Why “The Sky Hasn’t Fallen Yet” is a Bad Standard for Judging Policy Choices
by Nick Schwellenbach, 10/10/2013
There are many who are downplaying concerns about the October 17 deadline for approving a routine measure that allows the U.S. to manage its finances and pay the bills it already owes. Without approving an increase in the debt ceiling, it will be difficult for the U.S. federal government to pay its bills on time – likely leading to default. Because of the central role these regular payments play in the U.S. and global financial system, many experts say a default on U.S. debt, even it is for a short period of time and only on some bills, could create negative economic effects. Some believe it could be quite bad and could throw the U.S. economy and others back into a recession. The Treasury Department last week stated, “default would be unprecedented and has the potential to be catastrophic: credit markets could freeze, the value of the dollar could plummet, and U.S. interest rates could skyrocket, potentially resulting in a financial crisis and recession that could echo the events of 2008 or worse.”
Yet some, especially conservatives, are taking another tack and are stating it would not be a big deal, dismissing the opinions of financial experts and economists.
Mike Konczal, a fellow with the Roosevelt Institute, interviewed conservatives at some of the main right-leaning think tanks in D.C. Michael Strain of the business-oriented American Enterprise Institute said he thought a default would be bad. But he also had this insightful comment:
When I do interviews with right-wing media there does seem to be a story that goes like this: they said the sequester would be horrible and the sky didn’t fall, they said that the government shutdown would be horrible, and the sky didn’t fall, and now they are saying going through the debt ceiling date would be horrible and why would we believe them this time?

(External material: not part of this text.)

First-principles data

r2SCAN shifted to the HSE06 gap gives TlCrAsO6 (space group No. 5) a n(589 nm) at 29° from c of 2.36, a RI at 589 nm (along b) of 2.89 and a n(589 nm) at 30° from the a axis of 3.00. DFT (r2SCAN) gives Ba4HfN4 (space group No. 2) an elastic constant C24 of 2.9 GPa, an elastic constant C25 of 14.8 GPa, an elastic constant C26 of 4.0 GPa, an elastic constant C34 of -9.8 GPa, an elastic constant C35 of -0.1 GPa and an elastic constant C36 of 10.5 GPa. DFT (r2SCAN) gives LiTbSe2 (space group R-3m) a Pugh ratio (K/G) of 1.66, a longitudinal speed of sound of 3.72 km/s, a shear sound velocity of 2.15 km/s, a mean acoustic wave velocity of 2.39 km/s, a Debye characteristic temperature of 249 K and a κ_ph,min of 0.55 W/(m·K). DFT (r2SCAN) predicts that FeCo2Pt8 (space group C2/m) has an average QTAIM charge of Fe of 1.01 e, an average QTAIM charge of Co of 0.68 e and an average QTAIM charge of Pt of -0.30 e.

Even if a default is not apocalyptic, that does not mean it would be a good thing. As with sequestration and the government shutdown, the federal government worked to soften the worst blows. Thus the worst case scenarios did not happen. However, just because the worst case scenarios did not arise does not mean Americans are getting good public policy; indeed, quite the opposite. Both the shutdown and sequestration have caused hardships, which will become more pronounced the longer they last. A default would have negative economic impacts; of course, if the ceiling is raised a few days after October 17 it will not be as bad as if a few weeks pass. Yet it would still be bad for the economy, which isn't exactly doing great these days. Unfortunately, people's expectations often lower as people adjust to the new normal. But we deserve far better.